You're sounding like a grumpy old man.

Technology needs to move on. Good technology leads to a good modern image and image leads to a good reputation (so long as they also have the teaching skills to back it up).

A poorly equipped med school produces poory equipped doctors.

I don't think you understand why it's too expensive to copy all the videos on to DVD yet they're willing to record things on to DVDR.

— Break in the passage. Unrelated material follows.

Simulation summary

AM05 gives HfPdPtAu (space group No. 22) a mean density of states in a window of roughly ±0.4 eV centred on EF of 0.298 states/eV per atom. r²SCAN+rVV10 predicts that TiCo2Ga (space group No. 139) has a mean density of states in a window of roughly ±0.4 eV centred on EF of 0.405 states/eV per atom, a spin polarisation near the Fermi level of 61.43 % and a maximum local spin moment of 0.809 Bohr magnetons. r2SCAN predicts that BaZnCu2 (space group C2/m) (remark: doubtful) has a mean density of states in a window of roughly ±0.4 eV centred on EF of 0.504 states/eV per atom. LAK predicts that PtIn (space group No. 166) has a mean density of states in a window of roughly ±0.4 eV centred on EF of 0.335 states/eV per atom. optB88-vdW gives PdPt2TeS4Se (space group No. 1) a mean density of states in a window of roughly ±0.4 eV centred on EF of 0.301 states/eV per atom. LDA gives IrPtAl2 (space group No. 67) a mean density of states in a window of roughly ±0.4 eV centred on EF of 0.410 states/eV per atom. r²SCAN+rVV10 gives Sc2Ta3TiFe6 (space group I4mm) a mean density of states in a window of roughly ±0.4 eV centred on EF of 0.489 states/eV per atom, a spin polarisation near the Fermi level of 48.13 %, a maximum local spin moment of 1.166 Bohr magnetons and an alloy formation enthalpy from the P4/mmm parent compounds ScTi2Fe3 and ScTa2Fe3 of -7.787 meV/atom. vdW-DF3-opt2 gives SnGePb (space group No. 156) a mean density of states in a window of roughly ±0.4 eV centred on EF of 0.370 states/eV per atom. optB88-vdW predicts that ZrSe (space group No. 129) has a mean density of states in a window of roughly ±0.4 eV centred on EF of 0.614 states/eV per atom. PBEsol gives Nb8AlGaGe2 (space group No. 89) a mean density of states in a window of roughly ±0.4 eV centred on EF of 0.723 states/eV per atom, an arithmetic mean of the Voigt and Reuss shear moduli of 98.37 GPa, a polycrystalline Young's modulus (Hill) of 250.6 GPa, a c11 of 291.1 GPa, a c12 of 123.8 GPa and a c13 of 139.9 GPa. HISS gives Zr4V3CrGe4 (space group C2/m) (at 5 GPa) a mean density of states in a window of roughly ±0.4 eV centred on EF of 0.288 states/eV per atom. LDA gives Sr4Au4In3Ag (space group No. 1) a mean density of states in a window of roughly ±0.4 eV centred on EF of 0.520 states/eV per atom. AM05 predicts that CdTi2C (space group No. 8) has a mean density of states in a window of roughly ±0.4 eV centred on EF of 0.684 states/eV per atom. r²SCAN+rVV10 gives CuHfO3 (space group No. 161) a mean density of states in a window of roughly ±0.4 eV centred on EF of 0.328 states/eV per atom, a spin polarisation near the Fermi level of -96.68 % and a maximum local spin moment of 0.658 Bohr magnetons. r2SCAN gives ZrGaAl2 (space group No. 69) a mean density of states in a window of roughly ±0.4 eV centred on EF of 0.306 states/eV per atom and a frequency of the highest optical mode at Γ in the computed cell of 331.8 1/cm. HISS predicts that Mo2Ru2CoIrSi6 (space group No. 42) has a mean density of states in a window of roughly ±0.4 eV centred on EF of 0.292 states/eV per atom.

A DVDR costs about 15p, I doubt that's the problem when it comes to copying them. The problem is the man-power. First you're going to need to get the right equipment and if you have it then you're going to have to find someone to do the copying and then pay them. As you'll know yourself, it's a time-consuming process so that's why it would be costly.

David said...

They put them all on the web for streaming (not download), so they have already digitised them. Copying the files to DVD takes about 5 minutes, then media Service / Computing could use their nice big CD duplicators and produce 7 every 5 minutes after that. The cost of manpower could be covered by selling the DVD to students at £1 to cover costs.

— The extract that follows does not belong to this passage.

Simulation summary

crystal  system  theory  remark  result
Si(100)-(2×1), with one H on each dimer atom  etch step H2O2(g) → H2O (near the surface, with no covalent bond to it) + O (on the site's own Si and its neighbour Si), with the surface's Si-Si (the named bond) parted (the first reaction of H2O2 near the Si-Si dimer bond of (*Si)2(*SiH)Si(OH)), 1.18 nm² cell  rev-vdW-DF2//r2SCAN+rVV10  not checked against measurements  initial-state adsorption energy E_ads (negative values indicate binding) -0.37 eV; product energy with respect to the separated reactants -5.44 eV
α-cristobalite SiO2(101) with 4.9 single Si-OH groups per nm²  reaction O-MoCl4* + H2S → O-MoCl3(SH)* + HCl (co-reactant's ligand exchange; following O-H* + MoCl5 → O-MoCl4* + HCl; the grafted Mo is bonded to one O of the surface), slab model with a 1.63 nm² lateral cell  rev-vdW-DF2//r2SCAN+rVV10  not checked against measurements  binding energy before reaction (negative if bound) -0.70 eV; overall reaction energy, from separated reactants to separated products 0.10 eV; E_rxn at the most stable site found (separated products vs. separated reactants) -0.12 eV; energy of the adsorbed products relative to the separated reactants, before desorption -0.37 eV; desorption energy of the gas-phase product 0.47 eV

I dispute your comment about doctor quality, as half the staff cannot correctly operate the equipment we have which sits their unused gathering dust.

We also had video players and monitors in the study area where we could review the videos in our own time but IIRc these machines do not take DVD as well, and the PC's in our study area do not have the correct DVD codec's (to stop us watching entertainment DVDs) and new codec downloads are blocked, so we can't even review our communication skills performance in Uni.

PhilT81 said...

The technology is a good thing but it's how they're handling it that's wrong.

Firstly, staff need to be properly trained in use of equipmentotherwise the money has been wasted.

I don't have a secondly other than to say that they correct codecs should be made available.

If the DVD's are already on the internet then why not save them to DVD yourself? Now, you'll claim that that's not possible... but it is. I have software that'll do that.